The FBI says it has enough informants lined up to keep its investigations of suspected illegal insider trading at hedge funds going for at least five more years.
In a briefing on Monday with reporters at the New York office of the Federal Bureau of Investigation just blocks away from Wall Street, agents who manage squads of investigators likened the probes to penetrating a secret society.
The investigations are building on a mission dubbed Perfect Hedge that have led to the prosecutions of multimillionaire Galleon Group hedge fund founder Raj Rajaratnam and dozens of traders, executives and research consultants since late 2009.
We have cooperators set up for years to come, said David Chaves, a supervisory special agent for securities and commodities fraud investigations.
He told reporters that the informants include cooperating witnesses -- people who have been identified as conducting illegal trading but who have agreed to assist authorities to catch others in the hopes of receiving a lighter sentence -- and sources within hedge funds.

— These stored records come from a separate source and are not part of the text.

Computed values

We ran optB88-vdW on hexagonal WSTe (space group P-6m2) (+3.6% axial strain along [11-20] at fixed cross-section) (remark: doubtful: it includes the strain energy of another functional's geometry) and found that its energy relative to the unstrained cell is -12.23 meV/atom.

When BiVN2F2 (space group Cmmm) (+6.75% shear strain between [001] and [100]) is calculated with PBE, the magnetic moment is 0.2 μB per atom.

We ran HSE06 on a sheet of ZrTiSnSe6 (-1.2% biaxial strain in its plane) and found that its calculated smallest direct gap is 1.186 eV.

We ran PBE on monoclinic Al6AsP2Sb3 (space group Cm) and found that its lattice constant a is 7.219 Å, its lattice constant b is 12.51 Å, its lattice constant c is 7.247 Å, its density is 3.573 g/cm³, its mean distance to the nearest neighbour is 2.483 Å and its β of the conventional cell is 109.4 °.

When tetragonal YbPd2Pb2 (space group I4/mmm) is calculated with PBEsol, the volume is 24 Å³ per atom.

When rhombohedral ordered Ge0.1Si0.9 (space group R3m) ((0001) plane strained biaxially by -3%) is calculated with LDA, the strain normal to the (0001) plane is 1.454 %.

When Co3Ni2Si10 (space group C2/m) is calculated with MACE-MPA-0 (machine-learned potential), the shear modulus (Hill average) is 67.95 GPa, the Young's modulus (Hill average) is 182.2 GPa, the Poisson's ratio (Hill average) is 0.341, the longitudinal speed of sound in a polycrystal is 7.608 km/s, the transverse speed of sound in a polycrystal is 3.740 km/s and the elastic Debye temperature is 530.3 K.

When orthorhombic Bi2Se3 (space group Pnma) (6 GPa) is calculated with LDA, the electron effective mass is 0.26 electron masses. In experiments on Bi2Se3 (trigonal, R-3m) at ambient pressure, the electron mass is 0.15 m_e (density-of-states).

First-principles data

| Crystal | Space group | Method | Remark | Result | measured |
|---|---|---|---|---|---|
| ScW2Re3B4 | Pmmm | r²SCAN | - | net magnetic moment μ 0.00 μB per atom | - |
| Na$_6$Mn$_5$Te$_8$ | Cm | r²SCAN | - | ΔH$_f$ -0.85 eV atom⁻¹ | - |
| Ti$_3$Tc$_3$Ge$_2$Si | P$\bar{6}$2m | r²SCAN | - | bulk elastic modulus 209 GPa | - |
| BaSi | Cmcm | GGA-PBE | - | mean atomic volume 31.6 Å3/atom | volume = 30.97 Å³/atom (diffraction) |
| LiTbTe$_2$ | P3m1 | GGA-PBE | 4f moments left out | net magnetic moment μ 0.00 μB per atom | - |
| CoF$_4$ | C2/c | r2SCAN+U | - | mean atomic volume 11.5 Å3/atom | - |
| Fe$_2$(OH)$_3$Cl | R$\bar{3}$m | r²SCAN | - | calculated E$_g$^dir 0.56 eV | - |
| TaVO4 | Pnc2 | r2SCAN+rVV10 | - | volumetric mass density 7.55 g/cc; E$_{coh}$ 7.09 eV atom⁻¹ | - |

I don't want to say it's infinite, but clearly in five years we think we will be working it, Chaves said.
The Galleon prosecution and other recent insider-trading cases have used secretly-recorded telephone conversations to gather evidence, an investigatory tool traditionally used in organized crime or narcotics cases.
The use of wiretaps sent a chill through the hedge fund industry closed to outsiders and what the FBI calls undercover resistant.

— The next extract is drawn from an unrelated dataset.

Within r2SCAN, BaTiHO<sub>2</sub> in #123 is found to have a volume of 12.9 Å³ per atom. Within r2SCAN, NaBaGa<sub>3</sub>N<sub>4</sub> in #10 is found to have a volume of 13.7 Å³ per atom. Within r2SCAN, Sc<sub>4</sub>N<sub>3</sub> in #166 is found to have a volume of 13.4 Å³ per atom. Within r2SCAN, CaPt3O6 in C2/m is found to have a volume of 14.0 Å³ per atom. GeNb<sub>9</sub>O<sub>9</sub>Cl<sub>20</sub>F in #1 was studied in r²SCAN+D4, where its volume equals 21.1 Å³ per atom. NaNbO<sub>3</sub> in #163 was studied in r²SCANh, where its volume equals 13.0 Å³ per atom. Experimentally, NaNbO3 (Pbcm) has a volume of 11.88 Å³/atom (diffraction). TiNb<sub>2</sub>Cu in #166 was studied in r2SCAN, where its volume equals 16.1 Å³ per atom. Ba<sub>2</sub>YCoO<sub>5</sub> in #14 was studied in r²SCAN+U, where its volume equals 16.6 Å³ per atom. Within PBEsol, Sc4MgTiOs4 in P4/m is found to have a volume of 16.6 Å³ per atom. Within r2SCAN, NaMoO2 in P-1 is found to have a volume of 10.6 Å³ per atom. Ba<sub>4</sub>PbBi<sub>3</sub>O<sub>12</sub> in #148 was studied in r2SCAN, where its volume equals 16.4 Å³ per atom. Within r2SCAN, Hf<sub>2</sub>Nb<sub>5</sub>Co in #123 is found to have a volume of 18.0 Å³ per atom. Within PBEsol, BaZnP<sub>2</sub>Se<sub>6</sub> in #4 is found to have a volume of 27.8 Å³ per atom. Within r2SCAN, K<sub>3</sub>NaO in #63 is found to have a volume of 42.9 Å³ per atom. CsYZnS3 in Cmcm was studied in r²SCAN+rVV10, where its volume equals 26.7 Å³ per atom. Within r²SCAN+rVV10, Mg4GeSe5 in I4/m is found to have a volume of 20.8 Å³ per atom. Y<sub>4</sub>Si<sub>3</sub>H<sub>4</sub>Br<sub>4</sub>F<sub>10</sub> in #12 was studied in r2SCAN, where its volume equals 17.6 Å³ per atom. Na2NiTiO4 in Pbcm was studied in r²SCAN+U, where its volume equals 10.5 Å³ per atom. SrThP2 in R-3m was studied in r²SCAN+rVV10, where its volume equals 27.5 Å³ per atom. RbK3Mg2Sb2 in P4mm was studied in r2SCAN, where its volume equals 42.1 Å³ per atom. YIn<sub>11</sub>N<sub>12</sub> in #36 was studied in r²SCAN+rVV10, where its volume equals 15.7 Å³ per atom. Nb<sub>3</sub>Mo in #225 was studied in r2SCAN, where its volume equals 17.3 Å³ per atom. Within HSE06+D3, CuC<sub>2</sub>H<sub>6</sub>SeCl in #14 is found to have a volume of 11.7 Å³ per atom. Y<sub>3</sub>S<sub>3</sub>Cl in #221 was studied in r2SCAN, where its volume equals 23.3 Å³ per atom. Lu2O2(O2) in P21/c was studied in r2SCAN, where its volume equals 12.1 Å³ per atom. Within PBEsol, NaCaN<sub>4</sub> in #123 is found to have a volume of 13.4 Å³ per atom. Within r2SCAN, InI<sub>3</sub> in #70 is found to have a volume of 41.5 Å³ per atom. TeO<sub>2</sub> in #15 was studied in HSE06+D3, where its volume equals 15.1 Å³ per atom. When TeO2 (P41212) is measured, the volume is 14.66 Å³/atom (diffraction). NbAl<sub>3</sub>B<sub>8</sub> in #191 was studied in r2SCAN, where its volume equals 8.6 Å³ per atom. ZrS<sub>2</sub> in #164 was studied in HSE06+D3, where its volume equals 21.4 Å³ per atom. Within r²SCAN+rVV10, Cs<sub>2</sub>NiTe<sub>2</sub> in #55 is found to have a volume of 35.1 Å³ per atom. Within PBEsol, NaPt3P in P4/nmm is found to have a volume of 16.7 Å³ per atom.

Investigators have tracked mobile phone calls, instant messaging and social media to collect evidence.
The FBI says it is alert to new ways in which people may try to exchange information on publicly traded companies to gain an illegal edge.

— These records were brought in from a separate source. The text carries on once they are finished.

First-principles data

Task: estimate the r²SCAN result for Lu replacing Ba in tetragonal TiBaO3 (substituted fraction x = 1/8) (remark: doubtful: the result may have an error that comes from the set-up or the analysis).
Answer: ⟨dNN⟩ (dopant site, 12-fold coordination) 2.769 Å

Q: What does r²SCAN give for Pb replacing Mg in trigonal AlAu2Y3Mg3 [P31m, trigonal] (substituted fraction x = 1/9)?
A: The ⟨dNN⟩ (dopant site, 12-fold coordination) is 3.265 Å and the relative change in mean atomic volume is 0.247 %.

Task: estimate the GGA-PBEsol result for Ga replacing Tl in tetragonal Tl2CuAgCl6 [I4/mmm, tetragonal] (substituted fraction x = 1/8) (remark: doubtful: the cell's symmetry or starting geometry may have kept it from a lower structure).
Answer: ⟨dNN⟩ (dopant site, 12-fold coordination) 3.401 Å and relative change in mean atomic volume -0.400 %

Task: estimate the r²SCAN result for Au substituting for Cu (site 3 of 3) in AgCu3Zn4 [P4/mmm] (1 in 12).
Answer: ⟨dNN⟩ (dopant site, 12-fold coordination) 2.690 Å and relative change in mean atomic volume 1.698 %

We will go to whatever lengths we have to keep up with changes in technology, said Richard Jacobs, another FBI supervisory special agent for white-collar crime cases.
Both officials emphasized that law enforcement believes that the overwhelming majority of hedge funds and their traders are law-abiding and run their firms responsibly.
A similar briefing was given to reporters in Washington on Monday, where officials discussed the agency's shift in focus of the past 10 years to financial fraud cases involving larger amounts of money than in the past.
For example, out of the 2,600 mortgage fraud investigations open nationally, 70 percent involve more than $1 million, compared with smaller bank frauds under $25,000 that were previously typical of the caseload.
In New York, the FBI said that to date, out of 64 arrests made in Perfect Hedge, 59 people have been convicted or have pleaded guilty. These prosecutions, in partnership with the office of the Manhattan U.S. Attorney and the U.S. Securities and Exchange Commission, have been an important deterrent, the agents said.
Another tool for deterrence is the publicity the cases have generated in the United States and abroad.
To that end, Michael Douglas, the Academy Award-winning star of the 1987 movie Wall Street, agreed to a request from the FBI to record a public service announcement.
In the movie 'Wall Street' I played Gordon Gekko, who cheated to profit while innocent investors lost their savings, Douglas, 67, says in the video recording released on Monday.
The movie was fiction but the problem is real, Douglas says in the video. Our economy is increasingly dependent on the success and integrity of the financial markets. If a deal looks too good to be true, it probably is.